Saturday night, as he watched community members and supporters file into the events center, museum Director Matt Parbs couldn’t help but smile.
“Our board has put together a great lineup of things to bid on tonight,” Parbs said. “I think we usually have about 15 live auctions and 75 silent auctions. We’ve got raffles and a great lineup of specialty drinks and food. It’s always a great night for us.”
Parbs said the event in the past has regularly seen roughly $35,000 go toward the museum’s fund, but he said he was confident that the $40,000 mark could be eclipsed.
The community support for the local favorite is largely to thank for those impressive goals, Parbs said.
“I think we’ve got about 160 people here tonight, and that’s huge for us,” Parbs said. “There is about $25,000 worth of donated items in that room right there, and that comes from the generosity of the local business community here in our area.”

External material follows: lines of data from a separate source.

PbFe2F6 (P-31m)

This crystal was modelled from PbCo2F6 (P-31m) by replacing Co by Fe.

How was it computed?
The geometry is from r2SCAN (VASP, 520 eV cutoff) under symmetry constraints. Values from PBEsol (VASP) and the machine-learned potential SevenNet-l3i5 follow a separate relaxation.

Computing times, on virtual CPUs of a shared Intel Xeon server
Method | k-points | One run
r2SCAN (VASP) | 6×6×6 | not given
r2SCAN (GPAW) | 6×6×6 | 4.4 min on 8 CPUs
PBEsol (VASP) | 6×6×6 | not given
MS-PBEl (VASP) | 6×6×6 | not given
r2SCAN+rVV10 (VASP) | 6×6×6 | not given
SevenNet-l3i5 | n/a | 1 s on 1 CPU
PBEsol+DMFT (w2dynamics) | 8×8×8 | not given
One run is the wall time to compute the 9-atom cell from scratch, at fixed geometry with those k-points, plus any analysis of its bands, orbitals and charges, which differs between methods. DMFT's k-points and times are for primitive cells, which can have fewer atoms, and one run covers its bands and all the iterations of its loop.

r2SCAN often misses the gap of magnetic compounds like this one. The density of states is a broadened average over interpolated bands, and can be 20% or more from the value at the Fermi level itself. Bulk PbFe2F6 was computed with parallel spins. At its relaxed geometry under PBEsol, one antiparallel start ends about 170 meV per magnetic atom higher, and no other order was tried.

What does the calculation predict?
Formation energy (eV/atom): r2SCAN gives −2.373, PBEsol gives −2.003
Spin moment per atom (μB): r2SCAN gives 0.89, PBEsol gives 0.89
Volume per atom (Å³): r2SCAN gives 14.84, PBEsol gives 14.53, SevenNet-l3i5 gives 15.64
Bulk modulus (GPa): SevenNet-l3i5 gives 60
Density of states at E_F (states/eV per atom): r2SCAN gives 0.89, PBEsol gives 0.83

It has no band gap in r2SCAN, and the states at the Fermi level are mainly Fe d. The hybrid HSE06 in the program VASP has no result, as it failed a test of convergence. Dynamical mean-field theory (PBEsol+DMFT in w2dynamics; U = 7.2 eV and J = 0.82 eV on Fe d; a static U of 12 eV on F p) describes the paramagnet at 600 K. Such results depend on U and J, and a gap is typically 0.6 eV off. The paramagnet is an insulator, whose states are 97% Fe d just below the gap and 2% just above. It has a gap of about 4.3 eV and unscreened d moments of up to 3.9 μB.

What is known of its stability?
At 0 K, SevenNet-l3i5 finds no imaginary vibration in a supercell of 72 atoms.

Where are the atoms?
{"space_group": "P-31m (No. 162)", "abc_angstrom": [5.313, 5.313, 5.465], "angles": [90, 90, 120], "sites": [["F", "6k", 0, 0.3547, 0.2891], ["Fe", "2d", 0.3333, 0.6667, 0.5], ["Pb", "1a", 0, 0, 0]]}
Computed properties of Mg2La3In (Cmmm)

The starting structure is a calculated one from the Alexandria database (agm005725408).

How was it computed?
We optimised the atoms and lattice with plane-wave r2SCAN in our DFT code, keeping the symmetry. For comparison we relaxed it with PBEsol (our DFT code).

Computing times, on virtual CPUs of a shared AMD EPYC server
Method | k-points | One run
r2SCAN (our DFT code) | 7×7×10 | 58 s on 1 CPU
PBEsol (our DFT code) | 7×7×10 | 50 s on 1 CPU
HSE06 (our DFT code) | 6×6×8 | 2 min on 6 CPUs
HISS (our DFT code) | 6×6×8 | 2.1 min on 6 CPUs
One run is the wall time to compute the 6-atom cell from scratch, at fixed geometry with those k-points, plus any analysis of its bands, orbitals and charges, which differs between methods.

The plasma energy is the unscreened one, from the bands' slopes on the Fermi surface, which was sampled on a fine grid of its own, and not on the k-mesh. It is not the plasmon's energy, which is shifted by transitions between bands. Among metals that have been measured, Drude fits to optical data mostly come within 10% of such values for simple and noble metals. They are up to about 40% lower for transition metals and their compounds, and lower still for strongly correlated ones. The mean over directions is a root mean square. The resistivity is only the part that phonons cause in a perfect, ordered crystal, by the Boltzmann equation with harmonic phonons and no thermal expansion. In tests, half of 74 compounds measured 1.1 to 2 times r2SCAN's value, or 1.2 to 2.1 times PBEsol's, in part from their defects. A quarter measured more, carbides often several times as much, and a few about a third less than was computed. With a mean free path under about 3 nm a real metal's resistivity begins to saturate. That is left out, and may be why PBEsol puts titanium's and vanadium's about 25% high. Vanadium's is 60% high in r2SCAN, which makes its coupling too strong. The mean over directions is the inverse of the mean conductivity, and is near a polycrystal's value.

Where are the atoms?
data_Mg2La3In
_symmetry_space_group_name_H-M 'Cmmm'
_symmetry_Int_Tables_number 65
_cell_length_a 5.576
_cell_length_b 16.825
_cell_length_c 4.012
_cell_angle_alpha 90
_cell_angle_beta 90
_cell_angle_gamma 90
loop_
_atom_site_label
_atom_site_fract_x
_atom_site_fract_y
_atom_site_fract_z
Mg1 0 0.172 0.5
In1 0 0.5 0.5
La1 0 0 0
La2 0 0.3362 0

What does the calculation predict?
Property | r2SCAN | PBEsol
Formation energy (eV/atom) | −0.309 | −0.245
Volume per atom (Å³) | 31.37 | 29.70
Resistivity from phonons at 300 K (mean over directions), in μΩ cm | 123 | 106
Drude plasma energy (mean over directions), in eV | 2.62 | 2.87

It has no band gap in r2SCAN, and the states at the Fermi level are mainly La d. It has none in HSE06 or HISS either. rSCAN in the program GPAW has no result, as it didn't converge within the allowed steps.

What is known of its stability?
At 0 K, r2SCAN finds no imaginary vibration in a supercell of 72 atoms.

The event is “always my favorite night of the year,” Parbs said with a grin, seeing so many community partners band together to ensure a healthy future for the museum. The night gives Parbs a chance to tell the museum’s story, he said, a story that he really doesn’t get tired of telling.
The business relationships formed throughout the vast history of the museum have certainly fueled the fire that pushes the tourist attraction forward, Parbs noted.
“You see a lot of people that are here simply because they want to see the museum grow and continue,” Parbs said. “That’s really, really nice. Just the chance for everyone to talk.”
While it’s always nice to see the community support the museum, Parbs said it’s equally important that the museum return the favor whenever possible. Those relationships aren’t one-way streets.
“It really is a reflection of what I think a museum should be in any community,” Parbs said. “This is a social space for everybody to get together. We all try to realize the importance of quality of life in Clinton, and that affects everybody around the same table.”